The rabbit was basically an animatronic rabbit with a lot of wires hanging out of its butt that we had to hide up the actor’s sleeve. Guys with joysticks wiggled them about to make the bunny look alive. There was a lot of work in-camera, though we finessed it in post. They did a lot of 2D warping on the mouth. But with this kind of comedy, when the CGI gets too good, it loses a bit of its weirdness and charm. 

 

We shot it on the Universal back lot. It was a three-spot package, so we shot the outdoor part in a weird little backyard of one of the houses that we made look really rural and crappy. 

 

With the rain and the lightning, we wanted to go full horror. We had a rain machine. The poor bastard [playing the main character] was freezing, just standing around in the rain. We were shooting at four in the morning. Back then, I was a really irresponsible director and I would always do about 50 takes. 

 

The first cut that my editor [Gavin Cutler] did is basically the version that went out, but at first he cut it so you saw the ending first. Then there was a rewind back to the beginning with sort of horror-movie music. I thought it was hysterical, but the agency thought we were out of our minds and it had gotten too dark.

 

I did really like Trade; what appealed to me was the scale of it. Skittles’ ads were usually quite small-scale; this had a bigger swing. But Beard was almost the opposite of that – it was so strange and static. It was strong at the other end of the spectrum.

 

Skittles: Beard

 

The casting sessions for all those Skittles spots were brutal. You’d see maybe a hundred actors and be thinking ‘this is horrible’. Everything only comes together when you find that actor who makes you jump up and down in your pants cos you’re so psyched to be bringing this thing to life.
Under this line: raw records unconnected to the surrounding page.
## Ge₃Si [P3m1], wavelength: 940, thickness: 600, diameter: 5, bias: 1.2, gap: HSE06, bands: hse06, shift: 0.2
a photodiode's simulation (drift-diffusion from r2SCAN and HSE06, with an input set by hand) results
remark: with an input set by hand
bandwidth (BW) as a photodiode: 160.24 GHz
quantum efficiency η at λ = 940 nm: 25 %
efficiency-bandwidth product: 40.46 GHz
saturation current density J_sat: 71374.1 A/cm²

## cadmium aluminum oxide (CdAl₂O₄) [R3̄], wavelength: 213, thickness: 1000, diameter: 30, bias: 2, gap: HSE06, bands: semilocal
a photodiode's simulation (drift-diffusion, with HSE06's gap and AMSET on r2SCAN's bands) results
bandwidth (BW) as a photodiode: 10.75 GHz
quantum efficiency η at λ = 213 nm: 100 %
efficiency-bandwidth product: 10.75 GHz
saturation current density J_sat: 802.4 A/cm²

## CuBS₂ [R3c]
a photodiode's simulation (drift-diffusion, with HSE06's gap and AMSET on r2SCAN's bands) results
bandwidth (BW) as a photodiode: 0.69 GHz
efficiency-bandwidth product: 0.69 GHz
saturation current density J_sat: 36.4 A/cm²
quantum efficiency η at λ = 355 nm: 100 %

## strontium lead telluride (SrPb₄Te₅) [Immm], wavelength: 850, thickness: 600, diameter: 5, bias: 1.2, gap: HSE06, bands: hse06
a photodiode's simulation (drift-diffusion, with HSE06's gap and carriers and r2SCAN+rVV10's spectrum) results
bandwidth (BW) as a photodiode: 39.25 GHz
quantum efficiency η at λ = 850 nm: 100 %
efficiency-bandwidth product: 39.25 GHz
saturation current density J_sat: 29976.9 A/cm²

## CsGeCl₃ [P2₁/c]
a photodiode's simulation (drift-diffusion, with HSE06's gap and AMSET on r2SCAN's bands) results
remark: for evenly absorbed light, since the calculation absorbs none
bandwidth (BW) as a photodiode: 3.29 GHz
saturation current density J_sat: 1237.3 A/cm²

## Li₁₀Au₃Zn₄GaAl₂As₁₀ [C2]
a photodiode's simulation (drift-diffusion, with HSE06's gap and AMSET on r2SCAN's bands) results
bandwidth (BW) as a photodiode: 22.05 GHz
efficiency-bandwidth product: 22.05 GHz
saturation current density J_sat: 2640.8 A/cm²
quantum efficiency η at λ = 780 nm: 100 %

## RhSbSe [Pbca], wavelength: 980, thickness: 1000, diameter: 20, bias: 1, gap: HSE06, bands: hse06
a photodiode's simulation (drift-diffusion, with HSE06's gap and carriers and r2SCAN's spectrum) results
remark: for evenly absorbed light, since the calculation absorbs none
bandwidth (BW) as a photodiode: 14.26 GHz
saturation current density J_sat: 2515.0 A/cm²

## Ba₃P₂S₈ [P2₁/c]
a photodiode's simulation (drift-diffusion, with HSE06's gap and AMSET on r2SCAN's bands) results
bandwidth (BW) as a photodiode: 0.83 GHz
efficiency-bandwidth product: 0.83 GHz
saturation current density J_sat: 52.0 A/cm²
quantum efficiency η at λ = 248 nm: 100 %

## ZnGa2SiAs4 [I-42m]
a photodiode's simulation (drift-diffusion, with HSE06's gap and carriers and r2SCAN's spectrum) results
remark: for evenly absorbed light, since the calculation absorbs none
bandwidth (BW) as a photodiode: 67.81 GHz
saturation current density J_sat: 28065.9 A/cm²

## calcium tin oxide (Ca₂SnO₄) [Pbam], wavelength: 193, thickness: 2000, diameter: 80, bias: 5, gap: HSE06, bands: semilocal
a photodiode's simulation (drift-diffusion, with HSE06's gap and AMSET on r2SCAN's bands) results
bandwidth (BW) as a photodiode: 6.35 GHz
quantum efficiency η at λ = 193 nm: 100 %
efficiency-bandwidth product: 6.35 GHz
saturation current density J_sat: 575.4 A/cm²

## La2ZnSnO6 [P21/c], wavelength: 193, thickness: 2000, diameter: 50, bias: 3, gap: HSE06, bands: semilocal
a photodiode's simulation (drift-diffusion, with HSE06's gap and AMSET on r2SCAN's bands) results
bandwidth (BW) as a photodiode: 3.48 GHz
quantum efficiency η at λ = 193 nm: 100 %
efficiency-bandwidth product: 3.48 GHz
saturation current density J_sat: 524.7 A/cm²

## barium strontium oxide (Ba₄SrO₅) [I4/m], wavelength: 248, thickness: 2000, diameter: 80, bias: 5, gap: HSE06, bands: semilocal
a photodiode's simulation (drift-diffusion, with HSE06's gap and AMSET on r2SCAN's bands) results
bandwidth (BW) as a photodiode: 1.66 GHz
quantum efficiency η at λ = 248 nm: 100 %
efficiency-bandwidth product: 1.66 GHz
saturation current density J_sat: 546.0 A/cm²

## K3Na(TeO3)2 [P-3]
a photodiode's simulation (drift-diffusion, with HSE06's gap and AMSET on r2SCAN's bands) results
bandwidth (BW) as a photodiode: 0.39 GHz
efficiency-bandwidth product: 0.39 GHz
saturation current density J_sat: 19.2 A/cm²
quantum efficiency η at λ = 248 nm: 100 %

## rubidium copper selenide (RbCuSe) [P6₃/mmc], wavelength: 980, thickness: 1500, diameter: 20, bias: 2, gap: HSE06, bands: hse06
a photodiode's simulation (drift-diffusion, with HSE06's gap and carriers and r2SCAN+rVV10's spectrum) results
remark: for evenly absorbed light, since the calculation absorbs none
bandwidth (BW) as a photodiode: 3.34 GHz
saturation current density J_sat: 418.8 A/cm²

## Y3O3N [R-3m], wavelength: 266, thickness: 1000, diameter: 30, bias: 2, gap: HSE06, bands: semilocal
a photodiode's simulation (drift-diffusion, with HSE06's gap and AMSET on r2SCAN's bands) results
bandwidth (BW) as a photodiode: 11.71 GHz
quantum efficiency η at λ = 266 nm: 100 %
efficiency-bandwidth product: 11.71 GHz
saturation current density J_sat: 1686.2 A/cm²

## La3In5O12 [Ia-3d], wavelength: 213, thickness: 1200, diameter: 40, bias: 3, gap: HSE06, bands: semilocal, shift: 0.72
a photodiode's simulation (drift-diffusion from r2SCAN and HSE06, with an input set by hand) results
remark: with an input set by hand
bandwidth (BW) as a photodiode: 12.11 GHz
quantum efficiency η at λ = 213 nm: 100 %
efficiency-bandwidth product: 12.11 GHz
saturation current density J_sat: 1995.8 A/cm²

## strontium tin sulfide (Sr₃SnS₄) [R3m], wavelength: 580, thickness: 500, diameter: 5, bias: 0, gap: HSE06, bands: semilocal
a photodiode's simulation (drift-diffusion, with HSE06's gap and AMSET on r2SCAN's bands) results
bandwidth (BW) as a photodiode: 20.65 GHz
quantum efficiency η at λ = 580 nm: 99 %
efficiency-bandwidth product: 20.51 GHz
saturation current density J_sat: 2875.0 A/cm²

## BaInP₂N₅ [P2₁2₁2₁], wavelength: 248, thickness: 2000, diameter: 50, bias: 3, gap: HSE06, bands: semilocal
a photodiode's simulation (drift-diffusion, with HSE06's gap and AMSET on r2SCAN's bands) results
bandwidth (BW) as a photodiode: 2.08 GHz
quantum efficiency η at λ = 248 nm: 100 %
efficiency-bandwidth product: 2.08 GHz
saturation current density J_sat: 164.3 A/cm²

## rhombohedral GeSe, wavelength: 940, thickness: 800, diameter: 10, bias: 2.8, gap: HSE06, bands: hse06
a photodiode's simulation (drift-diffusion, with HSE06's gap and carriers and r2SCAN+rVV10's spectrum) results
bandwidth (BW) as a photodiode: 25.92 GHz
quantum efficiency η at λ = 940 nm: 100 %
efficiency-bandwidth product: 25.92 GHz
saturation current density J_sat: 13067.0 A/cm²

## Y₂TeO₆ [P321], wavelength: 193, thickness: 1000, diameter: 30, bias: 2, gap: HSE06, bands: semilocal
a photodiode's simulation (drift-diffusion, with HSE06's gap and AMSET on r2SCAN's bands) results
bandwidth (BW) as a photodiode: 5.22 GHz
quantum efficiency η at λ = 193 nm: 100 %
efficiency-bandwidth product: 5.22 GHz
saturation current density J_sat: 909.3 A/cm²

## MgIn2O4 [R3m]
a photodiode's simulation (drift-diffusion, with HSE06's gap and AMSET on r2SCAN's bands) results
bandwidth (BW) as a photodiode: 16.53 GHz
efficiency-bandwidth product: 16.53 GHz
saturation current density J_sat: 1453.7 A/cm²
quantum efficiency η at λ = 266 nm: 100 %

## Cd2SnSiAs4 [I-4], wavelength: 850, thickness: 800, diameter: 10, bias: 2.8, gap: HSE06, bands: hse06
a photodiode's simulation (drift-diffusion, with HSE06's gap and carriers and r2SCAN+rVV10's spectrum) results
bandwidth (BW) as a photodiode: 70.37 GHz
quantum efficiency η at λ = 850 nm: 94 %
efficiency-bandwidth product: 65.84 GHz
saturation current density J_sat: 25996.3 A/cm²

## RbZnInAs2 [Pnma], wavelength: 940, thickness: 600, diameter: 5, bias: 1.2, gap: HSE06, bands: hse06
a photodiode's simulation (drift-diffusion, with HSE06's gap and carriers and r2SCAN's spectrum) results
bandwidth (BW) as a photodiode: 46.57 GHz
quantum efficiency η at λ = 940 nm: 79 %
efficiency-bandwidth product: 36.84 GHz
saturation current density J_sat: 17720.2 A/cm²

## As₂TeO₈ [P2₁/c], wavelength: 266, thickness: 1200, diameter: 40, bias: 3, gap: HSE06, bands: semilocal
a photodiode's simulation (drift-diffusion, with HSE06's gap and AMSET on r2SCAN's bands) results
bandwidth (BW) as a photodiode: 11.86 GHz
quantum efficiency η at λ = 266 nm: 100 %
efficiency-bandwidth product: 11.86 GHz
saturation current density J_sat: 1178.5 A/cm²

## mercury zinc telluride (HgZn₂Te₃) [Imm2], wavelength: 670, thickness: 2500, diameter: 30, bias: 5, gap: HSE06, bands: semilocal
a photodiode's simulation (drift-diffusion, with HSE06's gap and AMSET on r2SCAN's bands) results
bandwidth (BW) as a photodiode: 17.57 GHz
quantum efficiency η at λ = 670 nm: 100 %
efficiency-bandwidth product: 17.57 GHz
saturation current density J_sat: 1607.6 A/cm²

## MgGa₂Te₂Se₂ [C2], wavelength: 430, thickness: 400, diameter: 20, bias: 0.8, gap: HSE06, bands: semilocal
a photodiode's simulation (drift-diffusion, with HSE06's gap and AMSET on r2SCAN's bands) results
bandwidth (BW) as a photodiode: 36.11 GHz
quantum efficiency η at λ = 430 nm: 100 %
efficiency-bandwidth product: 35.99 GHz
saturation current density J_sat: 6130.4 A/cm²

## Cd₄SnGe₂SiAs₈ [P1]
a photodiode's simulation (drift-diffusion, with HSE06's gap and carriers and r2SCAN+rVV10's spectrum) results
bandwidth (BW) as a photodiode: 95.54 GHz
efficiency-bandwidth product: 92.03 GHz
saturation current density J_sat: 33809.6 A/cm²
quantum efficiency η at λ = 850 nm: 96 %

## Zn₆Ge₅SiAs₁₂ [C2]
a photodiode's simulation (drift-diffusion, with HSE06's gap and AMSET on r2SCAN's bands) results
bandwidth (BW) as a photodiode: 151.15 GHz
efficiency-bandwidth product: 143.40 GHz
saturation current density J_sat: 28272.7 A/cm²
quantum efficiency η at λ = 630 nm: 95 %

## Si11As4 [F-43m], wavelength: 850, thickness: 600, diameter: 5, bias: 1.2, gap: HSE06, bands: hse06, electron mobility: 1000, hole mobility: 120
a photodiode's simulation (drift-diffusion from r2SCAN and HSE06, with an input set by hand) results
remark: with an input set by hand
bandwidth (BW) as a photodiode: 38.53 GHz
quantum efficiency η at λ = 850 nm: 68 %
efficiency-bandwidth product: 26.06 GHz
saturation current density J_sat: 14050.8 A/cm²

## ZrGeO₄ [Cmmm], wavelength: 193, thickness: 1200, diameter: 40, bias: 3, gap: HSE06, bands: semilocal
a photodiode's simulation (drift-diffusion, with HSE06's gap and AMSET on r2SCAN's bands) results
bandwidth (BW) as a photodiode: 11.68 GHz
quantum efficiency η at λ = 193 nm: 100 %
efficiency-bandwidth product: 11.68 GHz
saturation current density J_sat: 2677.2 A/cm²

## monoclinic HfO2 [P21/c], wavelength: 213, thickness: 1200, diameter: 40, bias: 3, gap: HSE06, bands: hse06
a photodiode's simulation (drift-diffusion, with HSE06's gap and carriers and r2SCAN's spectrum) results
bandwidth (BW) as a photodiode: 4.85 GHz
quantum efficiency η at λ = 213 nm: 88 %
efficiency-bandwidth product: 4.28 GHz
saturation current density J_sat: 2207.8 A/cm²

## bismuth tin sulfide (Bi₂SnS₄) [P6₃mc], wavelength: 940, thickness: 800, diameter: 10, bias: 2.8, gap: HSE06, bands: hse06
a photodiode's simulation (drift-diffusion, with HSE06's gap and carriers and r2SCAN+rVV10's spectrum) results
bandwidth (BW) as a photodiode: 11.13 GHz
quantum efficiency η at λ = 940 nm: 98 %
efficiency-bandwidth product: 10.95 GHz
saturation current density J_sat: 13613.6 A/cm²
Simulation summary

formula, symmetry, system, experimental value, method, remark, result
CsPd4Ge2Si, P4/mmm, -, -, DFT (r2SCAN), -, rigidity modulus 25 GPa; modulus of elasticity in tension 65 GPa
Ca2Al2Ge2Te, R-3m, -, -, DFT (r2SCAN), -, mass density 3.91 g/cm3; cohesive energy Ec 3.86 eV per atom
Lu-Rh-Al compound LuRhAl, Pnma, (1 0 1) facet, -, RPBE, "on (101), next to Al, Lu and Rh", "final-state energy EFS for N2 dissociation (adjacent fragments, RPBE) -0.73 eV"
lithium magnesium zinc nitride Li10Mg3Zn7N10, P-4m2, -, -, hybrid DFT (HSE06), -, calculated VBM–CBM gap 2.17 eV
GdAg2RhC16N12, Pm, -, -, r²SCAN+rVV10, the magnetic order is undecided, magnetic moment 0.22 μB per atom
hafnium nitride Hf4N3, R3m, -, -, DFT (r2SCAN), -, V/N 13.2 Å³ per atom
ordered MgTe0.2Se0.8, R3m, -, -, HSE06+D3, -, calculated VBM–CBM gap 1.95 eV
tantalum molybdenum nitride Ta7MoN8, P-6m2, -, -, DFT (r2SCAN), -, mass density 14.33 g/cm3; decomposition energy ΔEd (compound minus competing phases) 31 meV atom⁻¹; cohesive energy Ec 7.45 eV per atom; DOS(EF) 0.13 per eV per atom
B8 beryllium telluride, -, -, "BeTe (F-43m): cohesive energy = 661 kJ/mol (heats of formation); BeTe (zincblende, F-43m): density = 5.09 g/cm³ (calculated density)", r²SCAN+rVV10, -, mass density 5.89 g/cm3; decomposition energy ΔEd (compound minus competing phases) 544 meV atom⁻¹; cohesive energy Ec 3.10 eV per atom; DOS(EF) 0.12 per eV per atom
barium calcium oxide BaCa2O3, P-3m1, -, -, "r²SCAN (on a learned potential's structures, which DFT didn't relax again where its forces were small, with any size correction from that potential's own relaxations)", -, copper interstitial migration energy along the most favorable pathway 0.56 eV
BaSrSF2, Amm2, -, -, DFT (r2SCAN), -, V/N 23.1 Å³ per atom
copper platinum oxide Cu6PtO8, P2/m, -, -, hybrid DFT (HSE06), -, V/N 12.4 Å³ per atom
sodium strontium calcium phosphide Na3Sr24Ca46P47, P31m, -, -, "a learned potential, on a structure that the potential relaxed and DFT didn't", -, "V_MLIP (MLIP-relaxed geometry, not DFT-relaxed) 28.31 Å³ per atom; formation energy from a machine-learning potential on its own relaxed structure without DFT relaxation -1.235 eV per atom; ML-potential decomposition energy (negative if stable, structure relaxed by the potential and not by DFT) 28 meV atom⁻¹"
Mg3HgO2F4, C2/m, -, -, hybrid DFT (HSE06), -, calculated VBM–CBM gap 5.55 eV
Bi12In19RhO48, R-3, -, -, r²SCANh, -, calculated VBM–CBM gap 2.97 eV
Mo-Be compound Mo3Be2, P4/mbm, -, -, DFT (r2SCAN), -, V/N 12.4 Å³ per atom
Simulation summary

NbMnSi (niobium manganese silicide) (space group P4/nmm, tetragonal) was studied in r2SCAN, where its unscreened plasma frequency equals 3.73 eV, its root-mean-square Fermi velocity equals 3.94 ×10⁵ m/s, its ρ_0 × λ equals 14.7 ×10⁻¹⁶ Ω m², its min. plasma freq. equals 3.66 eV, its largest principal value of ω_p equals 3.76 eV and its resistivity–mean free path product along the best axis equals 14.4 ×10⁻¹⁶ Ω m².
CaFe5As3 (calcium iron arsenide) (space group P21/m, monoclinic) was studied in r2SCAN, where its unscreened plasma frequency equals 2.04 eV, its root-mean-square Fermi velocity equals 2.44 ×10⁵ m/s, its ρ_0 × λ equals 31.6 ×10⁻¹⁶ Ω m², its min. plasma freq. equals 1.64 eV, its largest principal value of ω_p equals 2.37 eV and its resistivity–mean free path product along the best axis equals 23.3 ×10⁻¹⁶ Ω m².
Within r2SCAN, Nb2AsP (space group Imm2) is found to have an unscreened plasma frequency of 1.69 eV, a root-mean-square Fermi velocity of 4.41 ×10⁵ m/s, a ρ_0 × λ of 83.4 ×10⁻¹⁶ Ω m², a min. plasma freq. of 0.92 eV, a largest principal value of ω_p of 2.08 eV and a resistivity–mean free path product along the best axis of 55.7 ×10⁻¹⁶ Ω m².
intermetallic Y8CoCu2 (space group C2/m, monoclinic) was studied in r2SCAN, where its unscreened plasma frequency equals 1.86 eV, its root-mean-square Fermi velocity equals 2.29 ×10⁵ m/s, its ρ_0 × λ equals 34.6 ×10⁻¹⁶ Ω m², its min. plasma freq. equals 1.60 eV, its largest principal value of ω_p equals 1.99 eV and its resistivity–mean free path product along the best axis equals 29.1 ×10⁻¹⁶ Ω m².
Within r2SCAN, YPd2AgGa2 (space group P-3m1) is found to have an unscreened plasma frequency of 5.85 eV, a root-mean-square Fermi velocity of 7.50 ×10⁵ m/s, a ρ_0 × λ of 11.3 ×10⁻¹⁶ Ω m², a min. plasma freq. of 5.04 eV, a largest principal value of ω_p of 6.21 eV and a resistivity–mean free path product along the best axis of 10.2 ×10⁻¹⁶ Ω m².
intermetallic BaSn3 (space group P63/mmc, hexagonal) was studied in r2SCAN, where its unscreened plasma frequency equals 5.02 eV, its root-mean-square Fermi velocity equals 8.59 ×10⁵ m/s, its ρ_0 × λ equals 18.7 ×10⁻¹⁶ Ω m², its min. plasma freq. equals 2.56 eV, its largest principal value of ω_p equals 7.91 eV and its resistivity–mean free path product along the best axis equals 8.19 ×10⁻¹⁶ Ω m².
Within r2SCAN, intermetallic Ta2Ni7 (space group C2/m, monoclinic) is found to have an unscreened plasma frequency of 3.04 eV, a root-mean-square Fermi velocity of 2.64 ×10⁵ m/s, a ρ_0 × λ of 15.6 ×10⁻¹⁶ Ω m², a min. plasma freq. of 2.48 eV, a largest principal value of ω_p of 3.49 eV and a resistivity–mean free path product along the best axis of 12.2 ×10⁻¹⁶ Ω m².
Within r2SCAN, intermetallic Ni2Ru2Ir5 (space group P-1, triclinic) is found to have an unscreened plasma frequency of 4.62 eV, a root-mean-square Fermi velocity of 3.21 ×10⁵ m/s, a ρ_0 × λ of 8.01 ×10⁻¹⁶ Ω m², a min. plasma freq. of 4.32 eV, a largest principal value of ω_p of 4.80 eV and a resistivity–mean free path product along the best axis of 7.41 ×10⁻¹⁶ Ω m².
Within r2SCAN, Hf2NbC3 (hafnium niobium carbide) (space group Pnma, orthorhombic) is found to have an unscreened plasma frequency of 4.47 eV, a root-mean-square Fermi velocity of 6.40 ×10⁵ m/s, a ρ_0 × λ of 16.4 ×10⁻¹⁶ Ω m², a min. plasma freq. of 4.00 eV, a largest principal value of ω_p of 4.88 eV and a resistivity–mean free path product along the best axis of 14.0 ×10⁻¹⁶ Ω m².
Within r2SCAN, intermetallic Hf2TiAg (space group P4/mmm, tetragonal) is found to have an unscreened plasma frequency of 3.14 eV, a root-mean-square Fermi velocity of 3.08 ×10⁵ m/s, a ρ_0 × λ of 16.8 ×10⁻¹⁶ Ω m², a min. plasma freq. of 2.51 eV, a largest principal value of ω_p of 3.41 eV and a resistivity–mean free path product along the best axis of 14.5 ×10⁻¹⁶ Ω m².
intermetallic UNi4Sn (space group F-43m, cubic) was studied in r2SCAN, where its unscreened plasma frequency equals 1.68 eV, its root-mean-square Fermi velocity equals 1.37 ×10⁵ m/s and its ρ_0 × λ equals 27.3 ×10⁻¹⁶ Ω m².
intermetallic SrAuZnGa2 (space group I-4m2, tetragonal) was studied in r2SCAN, where its unscreened plasma frequency equals 5.89 eV, its root-mean-square Fermi velocity equals 8.13 ×10⁵ m/s, its ρ_0 × λ equals 12.1 ×10⁻¹⁶ Ω m², its min. plasma freq. equals 5.80 eV, its largest principal value of ω_p equals 6.05 eV and its resistivity–mean free path product along the best axis equals 11.8 ×10⁻¹⁶ Ω m².
intermetallic BaPt2Cd4 (space group P42/mnm, tetragonal) was studied in r2SCAN, where its unscreened plasma frequency equals 4.76 eV, its root-mean-square Fermi velocity equals 7.87 ×10⁵ m/s, its ρ_0 × λ equals 18.0 ×10⁻¹⁶ Ω m², its min. plasma freq. equals 4.36 eV, its largest principal value of ω_p equals 5.49 eV and its resistivity–mean free path product along the best axis equals 13.4 ×10⁻¹⁶ Ω m².
Within r2SCAN+rVV10, Pt2Bi3Sb (platinum bismuth antimonide) (space group P21, monoclinic) is found to have an unscreened plasma frequency of 2.80 eV, a root-mean-square Fermi velocity of 5.63 ×10⁵ m/s, a ρ_0 × λ of 38.3 ×10⁻¹⁶ Ω m², a min. plasma freq. of 2.72 eV, a largest principal value of ω_p of 2.89 eV and a resistivity–mean free path product along the best axis of 36.5 ×10⁻¹⁶ Ω m².
Y2Fe3Al14 (space group P63/mmc) was studied in r2SCAN, where its unscreened plasma frequency equals 2.11 eV, its root-mean-square Fermi velocity equals 2.62 ×10⁵ m/s, its ρ_0 × λ equals 32.2 ×10⁻¹⁶ Ω m², its min. plasma freq. equals 2.01 eV, its largest principal value of ω_p equals 2.30 eV and its resistivity–mean free path product along the best axis equals 27.7 ×10⁻¹⁶ Ω m².
Within r2SCAN+rVV10, LaYTe2 (lanthanum yttrium telluride) (space group R-3m, rhombohedral) is found to have an unscreened plasma frequency of 5.03 eV, a root-mean-square Fermi velocity of 6.97 ×10⁵ m/s, a ρ_0 × λ of 14.4 ×10⁻¹⁶ Ω m², a min. plasma freq. of 4.95 eV, a largest principal value of ω_p of 5.18 eV and a resistivity–mean free path product along the best axis of 13.6 ×10⁻¹⁶ Ω m².
Hf2Co3Si5 (space group Cmc21) was studied in r2SCAN, where its unscreened plasma frequency equals 2.40 eV, its root-mean-square Fermi velocity equals 3.28 ×10⁵ m/s, its ρ_0 × λ equals 29.9 ×10⁻¹⁶ Ω m², its min. plasma freq. equals 1.11 eV, its largest principal value of ω_p equals 3.61 eV and its resistivity–mean free path product along the best axis equals 13.7 ×10⁻¹⁶ Ω m².
intermetallic Au2MnSn (space group P4/mmm, tetragonal) was studied in r2SCAN, where its unscreened plasma frequency equals 6.09 eV, its root-mean-square Fermi velocity equals 9.59 ×10⁵ m/s, its ρ_0 × λ equals 13.5 ×10⁻¹⁶ Ω m², its min. plasma freq. equals 5.54 eV, its largest principal value of ω_p equals 6.35 eV and its resistivity–mean free path product along the best axis equals 12.6 ×10⁻¹⁶ Ω m².
Within r2SCAN, CeSmN2 (cerium samarium nitride) (space group R-3m, rhombohedral) is found to have an unscreened plasma frequency of 2.33 eV, a root-mean-square Fermi velocity of 2.47 ×10⁵ m/s, a ρ_0 × λ of 27.2 ×10⁻¹⁶ Ω m², a min. plasma freq. of 1.96 eV, a largest principal value of ω_p of 2.49 eV and a resistivity–mean free path product along the best axis of 23.8 ×10⁻¹⁶ Ω m².
intermetallic Mg4AgIn3 (space group P4/mmm, tetragonal) was studied in r2SCAN, where its unscreened plasma frequency equals 8.09 eV, its root-mean-square Fermi velocity equals 12.3 ×10⁵ m/s, its ρ_0 × λ equals 9.80 ×10⁻¹⁶ Ω m², its min. plasma freq. equals 7.22 eV, its largest principal value of ω_p equals 8.50 eV and its resistivity–mean free path product along the best axis equals 9.15 ×10⁻¹⁶ Ω m².
Within r2SCAN+rVV10, MgTi4Te8 (magnesium titanium telluride) (space group R-3m, rhombohedral) is found to have an unscreened plasma frequency of 1.62 eV, a root-mean-square Fermi velocity of 2.32 ×10⁵ m/s, a ρ_0 × λ of 51.5 ×10⁻¹⁶ Ω m², a min. plasma freq. of 0.60 eV, a largest principal value of ω_p of 1.94 eV and a resistivity–mean free path product along the best axis of 36.8 ×10⁻¹⁶ Ω m².
Within r2SCAN, intermetallic PdPt14Zn (space group Amm2, orthorhombic) is found to have an unscreened plasma frequency of 4.79 eV, a root-mean-square Fermi velocity of 2.97 ×10⁵ m/s, a ρ_0 × λ of 7.38 ×10⁻¹⁶ Ω m², a min. plasma freq. of 2.90 eV, a largest principal value of ω_p of 5.51 eV and a resistivity–mean free path product along the best axis of 5.90 ×10⁻¹⁶ Ω m².
Within r2SCAN, intermetallic MgMnRu2 (space group P4/mmm, tetragonal) is found to have an unscreened plasma frequency of 5.11 eV, a root-mean-square Fermi velocity of 5.40 ×10⁵ m/s, a ρ_0 × λ of 11.4 ×10⁻¹⁶ Ω m², a min. plasma freq. of 3.05 eV, a largest principal value of ω_p of 5.87 eV and a resistivity–mean free path product along the best axis of 8.80 ×10⁻¹⁶ Ω m².
ordered MnCoGe0.5Si0.5 (space group Pmc21, orthorhombic) was studied in r2SCAN, where its unscreened plasma frequency equals 2.82 eV, its root-mean-square Fermi velocity equals 5.08 ×10⁵ m/s, its ρ_0 × λ equals 35.4 ×10⁻¹⁶ Ω m², its min. plasma freq. equals 2.62 eV, its largest principal value of ω_p equals 3.00 eV and its resistivity–mean free path product along the best axis equals 30.0 ×10⁻¹⁶ Ω m².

All of a sudden someone like the Beard guy would come in, and you’d think, ‘Oh, of course, he’s got to be a sociopath’. He ad-libbed the end line, “Ohhh, funny,” and we improvised the bit where he tosses the last Skittle into his mouth. 

 

The same man who operated the rabbit, operated the beard. He was a puppeteer with a rod. We painted him out later in post. The beard was mine; I just shaved it off for the job!

 

The funny thing about Leak is that although it looks really basic, for the time, it was a real head-fuck to get right. In order for the little guy to be lifted to that height, we had to shoot him in a huge green room and he was basically picked up on wires pulling him left and right, and lifted 24 feet in the air. It was oddly complicated. That spot would’ve been funny just because [it featured] a miniature dude, but what’s really funny is the dynamic between the two. That’s what turns the comedy into something more sublime.

 

Skittles:Leak 

 

Those three ads were not really indulgent with the Skittles. We didn’t use that many. Not compared to how many we used in Touch

 

I wasn’t really surprised that the ads won awards. I knew they were good. I’ve never looked at the comments [under the ads] on YouTube, but if they really have entered pop culture that’s more surprising to me. People hate advertising. If and when our industry does produce something that breaks through, I think that’s really cool. But I think it happens a lot less than we think it does. 

 

What would I trade my Skittles for? That’s extremely private information that I can’t share with you. But I’m sure if you use your imagination you can come up with something.